The plasticity of the bodily self: how function and age shape the acceptance of virtual bodies.

Lead Research Organisation: Durham University
Department Name: Psychology

Abstract

Our body structures our psychological experience. Recent work suggests that the sense of bodily self is flexible. This is especially apparent in children, whose bodies are growing and sensory systems changing. What shapes own-body representation, and how flexible is it? This can be answered using new virtual reality approaches where we control a moving virtual body, seen from a first-person perspective.
These virtual bodies may be functionally different to one's own - able to reach further, fit through narrow spaces, or even fly. By measuring how changes to the virtual body's function impact upon body ownership and control, we can both reveal the factors which shape own-body representation and help develop this important new technology. In this grant we will study the role of virtual body function in how we understand our own bodies and accept new virtual bodies. Further, we test whether children show increased aptitude for learning to own and control new bodies. We finally bridge this work to education, testing the applied benefits of such virtual experiences in a classroom setting. This wide-ranging project, addressing fundamental questions about the bodily self, spans sensory, motor, cognitive and developmental Psychology, as well as Computer Science. We expect it to be of interest to a correspondingly broad academic audience, with results disseminated in international conferences and high quality academic journals.
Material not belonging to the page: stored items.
At the DFT (PBE) level, lithium titanosilicate (P4/nmm) ((001)-plane biaxial strain: +0.75%) shows a hole mass (harmonic mean over directions) of 1.570 m_e, an energy relative to the unstrained cell of 0.728 meV/atom and a mean in-plane stress, positive in tension of 1.480 GPa.

At the DFT (PBEsol) level, Hg2AsI (R3m) (on the lattice of Cd2AsI) shows a density of states within about 0.2 eV of the Fermi level of 0.091 states/eV per atom.

According to HSEsol, a sheet of indium(II) telluride has an ionization energy of 5.97 eV.

According to rigid-ion Morse (force field), high-temperature clinoenstatite (MgSiO3) (C2/c) (-1% biaxial strain in the (010) plane) has a volume of 10.9 Å³ per atom. Experimentally, unstrained MgSiO3 (Pbca) has a volume of 10.42 Å³/atom (diffraction).

According to DFT (LDA), Cd4Zn2SSe5 (P3m1) ((0001)-plane biaxial strain: -1.5%) has a computed smallest direct gap of 0.349 eV.

According to DFT (PBEsol), the Nb-Mn-Al compound NbMn2Al (Fm-3m) ((001) biaxial strain, ε_∥ = +1%, ε_⊥ = 0) has a density of states within about 0.2 eV of the Fermi level of 0.789 states/eV per atom, a mean Fermi velocity of 2.218 10⁵ m/s, a spin polarisation near the Fermi level of -96.22 % and a largest spin moment on one atom of 1.156 μB.

At the SevenNet-0 (machine-learned potential) level, the Pt-Co-Al compound PtCoAl2 (P4/mmm) shows a volume of 13.1 Å³ per atom.

According to hybrid DFT (HSE06), a sheet of SnSSe (remark: doubtful) has an ionization energy of 6.35 eV.

According to DFT (r2SCAN), the Ag-Sn compound AgSn2 (Fm-3m) has a density of states within about 0.2 eV of the Fermi level of 0.491 states/eV per atom, an elastic constant C11 of 78.08 GPa, an elastic constant C12 of 54.52 GPa and an elastic constant C44 of -1.45 GPa.

According to MACE-MPA-0 (machine-learned potential), lead hafnium niobium oxide (Pb2HfNbO6) (I4mm) has a formation energy of -2.39 eV per atom.

According to PBE+D3(BJ), WMo3S3Se5 (P3m1) (-2.4% biaxial strain in the (0001) plane) has a lattice constant a of 3.150 Å, a lattice constant c of 25.21 Å, a density of 7.382 g/cm³, a mean distance to the nearest neighbour of 2.452 Å, a shortest distance from S to its first shell of neighbours of 2.391 Å and a longest distance from S to its first shell of neighbours of 2.400 Å.

According to MACE-MPA-0 (machine-learned potential), Zr2CN (P4/mmm) (uniaxial [001] strain of -1.5%) has a lowest optical phonon at the zone centre (negative if imaginary) of 179.4 cm⁻¹.

According to r2SCAN+D3(BJ)-ATM, dipotassium trisulfide (Cmc21) has a computed smallest direct gap of 1.654 eV.

According to DFT (PBEsol), tetragonal TaRu ((110)-plane biaxial strain: +1%) has a computed band gap of 0.00 eV.

According to PET-OMat-S (machine-learned potential), ordered InSe0.75S0.25 (Pm-3m) (uniaxial [111] strain of +3%) has an energy relative to the unstrained cell of 3.145 meV/atom and a uniaxial stress, positive in tension of 1.334 GPa.

According to DFT (LDA), SbBiO4 (Cmcm) has a hole mass (harmonic mean over directions) of 1.132 m_e.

{"compound": "SrPtCuZn", "space_group": "R3m", "method": "HISS+SOC", "density of states N(E) averaged over approximately E_F ± 0.2 eV [states/eV per atom]": 0.350, "mean magnitude of the group velocity on the Fermi surface [10⁵ m/s]": 7.118}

When Ti(i)^{0} in barium titanium tin oxide Ba2TiSnO6 (Fm-3m) (40-atom supercell) is calculated with r2SCAN+D3(BJ)-ATM, the total spin magnetic moment of the cell is 2 μ_B and the largest local magnetic moment (spin contribution) is 0.777 μ_B. We ran PET-OMat-S (machine-learned potential) on Ga4PBi3 (P-43m) and found that its longitudinal acoustic velocity (polycrystalline average) is 3.229 km s⁻¹, its polycrystalline transverse sound velocity is 1.779 km s⁻¹ and its elastic Debye temperature θ_D is 189.8 K.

DFT results

Calculations on yttrium on the silicon site in ordered Ge0.25Si0.75 [P-4m2, tetragonal] (ordered alloy, Wyckoff 2g, site coordination 2 Si + 2 Ge, d_avg = 2.38 Å) with DD-RSH-CAM (remark: this method missed its lab check) yield a highest stable charge of 1 e and a lowest stable charge of -1 e.
Calculations on scandium on the hafnium site in ordered Hf0.5Zr0.5O2 [Cmmm, orthorhombic] with HSE06 (remark: a lower state may be missing; a further charge may be stable; not checked against measurements) yield a highest stable charge of 1 e and a lowest stable charge of -1 e.
Calculations on Pt on Si's site in Si2ON2 [Cmc21] with HSE06 yield a highest stable charge of 1 e and a lowest stable charge of -4 e.
With DD-RSH-CAM, we obtain for zinc in an interstitial position in paratellurite (tellurium dioxide) (remark: a further charge may be stable; a lower state may be missing; this method missed its lab check) a highest stable charge of 2 e and a lowest stable charge of 0.00 e.
With DD-RSH-CAM, we obtain for tungsten on the boron site in zinc-blende boron nitride a highest stable charge of 3 e and a lowest stable charge of -1 e.
Calculations on interstitial Ru in wurtzite CdSe [P63mc] with DD-RSH-CAM (remark: a lower state may be missing; a charge may not be stable; a further charge may be stable; this method missed its lab check) yield a highest stable charge of 3 e.
With DD-RSH-CAM, we obtain for chlorine in an interstitial position in wurtzite cadmium sulphide (remark: a lower state may be missing; this method missed its lab check) a highest stable charge of 1 e and a lowest stable charge of -1 e.
With HSE06, we obtain for rhodium on the zirconium site in monoclinic zirconium dioxide [P21/c, monoclinic] (remark: the carriers may be the host's own; a charge may not be stable) a highest stable charge of 3 e.
Calculations on chlorine in an interstitial position in 2H-molybdenum diselenide with r²SCAN+rVV10 with HSE06 band edges (remark: a lower state may be missing) yield a highest stable charge of 1 e and a lowest stable charge of -1 e.
With HSE06, we obtain for Hf on Sb's site in rhombohedral Sb2Te3 [R-3m] (remark: a further charge may be stable; this method missed its lab check) a highest stable charge of 1 e and a lowest stable charge of 0.00 e.
With DD-RSH-CAM, we obtain for silver in an interstitial position in diamond cubic silicon [Fd-3m, cubic] (remark: a lower state may be missing; this method missed its lab check) a highest stable charge of 1 e and a lowest stable charge of 0.00 e.
Calculations on palladium on the tin site in rutile tin dioxide [P42/mnm, tetragonal] with HSE06 yield a highest stable charge of 1 e.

Compound; Symmetry; Case; Functional; Result
HfMoN2; P-6m2; -3% uniaxial strain along [1-100]; r2SCAN meta-GGA; "density of states within about 0.2 eV of the Fermi level 0.214 states/eV per atom; mean Fermi velocity 2.970 10⁵ m/s"
CoNiSi; P3m1, No. 156; -; GGA-PBEsol; density of states within about 0.2 eV of the Fermi level 0.720 states/eV per atom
At the r²SCAN level, AlPd4Mg5 (P4/mmm) shows a formation energy from the elements of -0.58 eV per atom.
At the r2SCAN+rVV10 level, SnRb4GeSe6 (P1) shows a formation energy from the elements of -1.04 eV per atom.
According to r2SCAN+rVV10, CoGd5Sb2 (Pnma) has a formation energy from the elements of -0.80 eV per atom.
According to r²SCAN, Zn2Au2YSr (P-3m1) has a formation energy from the elements of -0.68 eV per atom.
{"formula": "Mn3Fe7", "sg": "P3m1", "xc": "vdW-DF2", "remark": "doubtful: the cells may be in different spin or electronic states, so their differences needn't come from the stated change", "average volume per atom [A^3/atom]": 11.0}
{"formula": "ZnSc2GeO6", "sg": "P-3m1", "xc": "r2SCAN+D3(BJ)", "average volume per atom [A^3/atom]": 11.8}
{"formula": "CI5NS2", "sg": "P-1", "xc": "rev-vdW-DF2", "average volume per atom [A^3/atom]": 36.2}
{"formula": "AgCaAs", "sg": "P63mc", "xc": "LDA", "average volume per atom [A^3/atom]": 20.4, "lab value": "AgCaAs (P-62m): volume = 21.32 Å³/atom (diffraction)"}
{"formula": "InNiPtMg", "sg": "F-43m", "case": "uniaxial [111] strain of -1%", "xc": "vdW-DF3-opt2", "average volume per atom [A^3/atom]": 15.6}
{"formula": "Sn2HgMgSb4", "sg": "I-4", "xc": "SG4", "average volume per atom [A^3/atom]": 34.2}
{"formula": "Nb3W3Mo2", "sg": "Cmm2", "xc": "PBEsol", "average volume per atom [A^3/atom]": 16.2}
{"formula": "Ga4Cd3NiCa2", "sg": "P-4m2", "xc": "MACE-MPA-0 (machine-learned potential)", "average volume per atom [A^3/atom]": 22.0}
{"formula": "AgCN", "sg": "P6mm", "xc": "PET-MAD-S 1.6+D3(BJ) (machine-learned potential)", "remark": "doubtful: it relaxed to a cell whose proportions differ from the given one's by over 8%", "average volume per atom [A^3/atom]": 17.0}
{"formula": "Pd5TiSi", "sg": "P4/mmm", "xc": "HSE06", "average volume per atom [A^3/atom]": 14.8}
{"formula": "Ru3TiBa4O12", "sg": "R-3m", "case": "under 2.5 GPa", "xc": "r2SCAN", "average volume per atom [A^3/atom]": 13.3}
{"formula": "SnCl2F", "sg": "I4/mmm", "case": "under 2 GPa", "xc": "PBEsol", "average volume per atom [A^3/atom]": 27.7}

First-principles data

Calculations on W2RhAl (I4/mmm) (on the lattice of W2RhCo) with SOGGA yield a calculated band-gap energy of 0.00 eV.
With HLE17, we obtain for Mg3Te2Se (Immm) (remark: doubtful) an electron band mass of 0.27 m₀.
With r2SCAN, we obtain for Cu2SnO3 (Imm2) a volume per atom of 13.0 Å³/atom.
Calculations on Ta4Au (Fmmm) with HSE06 (remark: without LO-TO splitting) yield an ω_max(Γ) of 163 1/cm.
Calculations on Hf5Te (C2/m) with MACE-MPA-0 (machine-learned potential) (remark: doubtful: it relaxed to a cell whose proportions differ from the given one's by over 8%) yield a formation energy per atom of -0.14 eV atom⁻¹.
With PET-MAD-S 1.6 (machine-learned potential), we obtain for ordered Ga0.8Al0.2P0.8Sb0.2 (Imm2) a formation energy per atom of -0.45 eV atom⁻¹.
Calculations on KBiHf2O6 (P4mm) with PBEsol (remark: doubtful) yield a directionally averaged hole effective mass (harmonic mean) of 1.970 m₀.
With PBEsol, we obtain for Rb2PdF3I (Amm2) a formation energy per atom of -1.89 eV atom⁻¹.
Calculations on Li4OI2 (I4/mmm) with HSE06 yield a calculated band-gap energy of 5.46 eV.
With PBEsol, we obtain for Ba4TeO3 (Pm-3m) an electron band mass of 0.42 m₀.
With PBEsol, we obtain for Mg3CoMn6O16 (P3m1) (remark: not the ground state) a net magnetic moment μ of 0.81 μ_B/atom.
Calculations on ordered W0.75Mo0.25Se2 (P-6m2) (+2.4% biaxial strain parallel to (0001), zero out-of-plane strain) with PBE0 yield a calculated minimum direct band gap of 2.190 eV.
Calculations on AuZnGaSe3 (Cm) with HISS+SOC yield a calculated band-gap energy of 0.77 eV.
Calculations on InAlO3 (R32) with PET-MAD-S 1.6+D3(BJ) (machine-learned potential) yield a c44 of 92.70 GPa, a Poisson's ratio from the Hill-averaged bulk and shear moduli of 0.295, a longitudinal sound velocity vl (polycrystalline) of 7.565 km/s, a speed of sound (shear waves, polycrystal) of 4.078 km/s and a Debye temperature ΘD from the average sound velocity of 619.9 K.
With HSE06, we obtain for Y2SiMoO8 (I-4) a calculated band-gap energy of 3.73 eV.
With PBEsol, we obtain for ordered Ba0.8Ca0.2Se (I4/mmm) a directionally averaged hole effective mass (harmonic mean) of 0.473 m₀, a G_VRH of 23.69 GPa, a VRH Young's modulus of 59.69 GPa, a c11 of 70.98 GPa and a c12 of 38.73 GPa.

DFT results

compound	space group	functional	result
Y4Mn3Al5	P-6m2, hexagonal	r²SCAN	heat of formation -0.4 eV per atom
MoIrAl3	P2_13, cubic	r²SCAN	ρ 7.94 g/cm3; energy relative to competing phases 343 meV/atom; cohesive energy 5.02 eV per atom; N(EF) 0.34 per eV per atom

When Y3InN (Pm-3m) (+2.25% biaxial strain in the (001) plane) is calculated with HSE06, the minimum optical phonon frequency ω_min at the Γ point (imaginary modes negative) is 104.9 1/cm.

Across a series of studies, we will test whether adults and children can accept a virtual body whose function is different to their own (e.g. a hand which reaches further than their own; a body which allows them to squeeze through narrow gaps). These functions will be carefully developed by our Computer Science team; their impacts upon body ownership and control will be rigorously experimentally tested by our Psychology team. We will examine the two important and complementary contexts of manual (hand) control and whole-body control. Using a wide variety of measures including self-report, psychophysiology, and motion capture, we will measure how well users can learn both to control functionally augmented virtual bodies, and to feel a sense of ownership over them. We will examine how users can be trained to accept a virtual body as their own, both over a single experimental session and over a longer period of a week. By testing across age groups, we will test the prediction that there is substantial plasticity in own-body presentation in children compared to adults, which widens the range of virtual bodies they can learn to own and control. In a final study, we will examine the educational benefits of the functionally-enhanced bodies we develop, testing whether they produce specific learning gains for spatial information in schoolchildren.
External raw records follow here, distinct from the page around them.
amorphous In-Ga-Zn-O (In:Ga:Zn = 4:2:3), 12 non-hydroxyl O atoms (those within 4 Å of the defect) at interstitial H (charge -1; as a hydroxyl; nearest metals In at 2.3 Å, In at 2.5 Å, Zn at 2.5 Å, In at 2.6 Å and In at 2.8 Å) by r2SCAN meta-GGA (remark: not checked against measurements; a learned potential made the glass; metals trap two of the electrons, and in HSE06 such forms are almost never as stable as charge +1; without the cell's charged background, about 0.2 eV higher per unit of positive charge) → mean initial-state O 1s binding-energy shift (relative to the same atoms without the defect) 0.07 eV
low-density amorphous structure of InGaZnO₄ at 5.24 grams per cubic centimetre, 11 non-hydroxyl O atoms (those within 4 Å of the defect) at interstitial H (charge +1; as a hydroxyl; nearest metals Ga at 2.5 Å, Ga at 2.6 Å, Zn at 2.6 Å, In at 2.7 Å and Ga at 2.9 Å) by r2SCAN meta-GGA (remark: not checked against measurements; a learned potential made the glass; without the cell's charged background, about 0.2 eV higher per unit of positive charge) → mean initial-state O 1s binding-energy shift (relative to the same atoms without the defect) 0.17 eV
amorphous In-Ga oxide (In:Ga = 1:1), 11 O atoms (those within 4 Å of the defect) at an O vacancy (charge 0; the missing O was bonded to 2 In and 1 Ga; nearest metals In at 1.6 Å, In at 1.8 Å, Ga at 2.2 Å, Ga at 3.6 Å and Ga at 3.7 Å) by r2SCAN meta-GGA (remark: not checked against measurements; a learned potential made the glass) → mean initial-state O 1s binding-energy shift (relative to the same atoms without the defect) 0.00 eV
amorphous ternary oxide containing indium and zinc in a mole ratio of 1 to 5, 12 O atoms (those within 4 Å of the defect) at an O vacancy (charge +2; the missing O was bonded to 4 Zn; nearest metals Zn at 1.9 Å, Zn at 2.0 Å, Zn at 2.1 Å, Zn at 2.5 Å and Zn at 2.9 Å) by r2SCAN meta-GGA (remark: not checked against measurements; a learned potential made the glass; without the cell's charged background, about 0.2 eV higher per unit of positive charge) → mean initial-state O 1s binding-energy shift (relative to the same atoms without the defect) 0.03 eV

| Crystal | Space group | Theory | Result |
|---|---|---|---|
| MgCdS$_2$ | P4/mmm | r²SCAN shifted to the HSE06 gap | calculated optical absorption onset relative to E$_g$ 1.34 eV; energy at which direct absorption first reaches 10 per micrometre 4.05 eV; α$_{dir}$(589 nm) 0.00 per μm; limiting efficiency of a 0.5-micrometre-thick solar cell based on the direct absorption spectrum 3.9 % |
| La3Ag2Au4 | C2/m | r2SCAN | plasma frequency ω$_p$ 4.20 eV; root-mean-square Fermi velocity 4.70 ×10⁵ m/s; electrical resistivity times electron MFP 14.2 ×10⁻¹⁶ Ω m²; ω$_p$,min 3.57 eV; maximum Drude plasma frequency 4.58 eV; ρλ product along the best axis 12.1 ×10⁻¹⁶ Ω m² |
| Tl$_2$IrBr$_2$Cl$_4$ | C2/m | r²SCAN+rVV10 | plasma frequency ω$_p$ 1.44 eV; root-mean-square Fermi velocity 1.84 ×10⁵ m/s; electrical resistivity times electron MFP 45.7 ×10⁻¹⁶ Ω m²; ω$_p$,min 1.39 eV; maximum Drude plasma frequency 1.49 eV; ρλ product along the best axis 44.5 ×10⁻¹⁶ Ω m² |
| SrBi$_5$O$_9$ | P1 | r²SCAN+rVV10 | B/G ratio 2.44; P-wave velocity V$_P$ 3.23 km s⁻¹; transverse elastic wave velocity v$_t$ 1.66 km s⁻¹; average elastic wave velocity v$_m$ 1.86 km s⁻¹; Debye temperature T$_D$ 216 K; κ$_L$,min 0.55 W m⁻¹ K⁻¹ |
| Y$_2$Ru$_5$B$_4$ | Fmmm | r2SCAN | C11 316 GPa; C12 160 GPa; C13 92.7 GPa; C22 279 GPa; C23 166 GPa; C33 344 GPa |
| AlCl₄Hg₂Tl | P1, no. 1 | r²SCAN+rVV10 | atomic volume 28.4 Å3/atom |
| BaRhIrAs$_2$ | I$\bar{4}$m2 | r2SCAN | perceptual lightness L* 68; a* value 2; b* 2; chroma (C*$_{ab}$) 3 |
| In5Ge | Cmmm | r2SCAN | distance between the nearest indium and germanium atoms 3.03 Å; first-neighbor distance r(In–In) 3.13 Å |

The project is a unique cross-disciplinary effort, incorporating theoretical and technical expertise to produce cutting-edge work. PI Dr Cowie (Durham Psychology), is a Psychologist who has pioneered experimental studies of children's body representation and motor development. Co-I's Dr Gillies and Dr Pan (Goldsmiths Computer Science) are experts on embodied virtual reality. A User group including individuals from academia (e.g. Prof. Mel Slater) and industry (e.g. staff in BBC; Microsoft Research) will ensure that the project has maximum societal and economic impact.
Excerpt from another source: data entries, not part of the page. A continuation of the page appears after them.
Computed values

We ran r2SCAN+rVV10 on a non-defective In–O linkage near the a-SiO2/a-InGaZnO4 heterointerface (model 2) (0.2 Å into the amorphous SiO2 from interface 2, total charge 0, reaction: In-O + H2 → In-H + H-O) (remark: one path at one site in one model; may include a change elsewhere in the stack; not checked against measurements) and found that its initial-state energy, EIS, with the lone neutral site and H2 in the gas phase as the energy zero is -0.12 eV, its ETS relative to neutral site + H2(g) is 1.25 eV and its final-state energy on the reaction path, measured from the unreacted neutral site and isolated H2 is 1.10 eV.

DFT results

[r2SCAN] Mg5Rh2Au in Pbam: density of states at the Fermi energy = 0.46 per eV per atom
[r2SCAN] RhPt6Cu in C2/m: density of states at the Fermi energy = 1.31 per eV per atom
[r2SCAN] V4CrSi3 in I4/mcm: density of states at the Fermi energy = 0.63 per eV per atom
[r2SCAN] Heusler LaAu2In in Fm-3m: density of states at the Fermi energy = 0.44 per eV per atom
[r2SCAN] Sc2Ga5Al in Pbam: density of states at the Fermi energy = 0.40 per eV per atom
[r2SCAN] MgIrPdGa in F-43m: density of states at the Fermi energy = 0.36 per eV per atom
[r2SCAN] NiPd2Se4 in C2/m: density of states at the Fermi energy = 0.49 per eV per atom
[r2SCAN] Ti2Ta2Mo3 in C2/m: density of states at the Fermi energy = 1.05 per eV per atom
[r2SCAN+rVV10] La4AuBr5 in C2/m: density of states at the Fermi energy = 0.45 per eV per atom
[r2SCAN] Mo2MnFe3 in P63/mmc: density of states at the Fermi energy = 0.81 per eV per atom
[r2SCAN] Sr3LaAl8 in R3m: density of states at the Fermi energy = 0.40 per eV per atom
[r2SCAN] Hf3Ti2As3 in P63/mcm: density of states at the Fermi energy = 0.83 per eV per atom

First-principles data

V_O–H complex near the a-HfO2/a-SiO2 interface (at a depth of 1.2 Å in amorphous HfO2 from interface 1) was studied in r2SCAN meta-GGA (remark: one site in one model; includes a wider rearrangement of the stack; its rebonding leaves an atom further out short of a bond; its depth differs with its charge; not checked against measurements), where its binding energy (positive if bound) relative to interstitial H 3.8 Å into the amorphous HfO2 (Fermi level at the CBM of amorphous HfO2) equals 0.29 eV.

Social and economic impact is an important seam running through the project. Our educational experiment examines whether VR can specifically help schoolchildren to learn spatial information, a core STEM skill. This work provides a platform for future developments of this technology for education and skill training. Through our User Group of VR experts from academia and industry (e.g. BBC, Microsoft), we will communicate our work to the VR developer audience, providing principles for designing virtual reality games which maximise the potential of embodied virtual reality in user groups of all ages.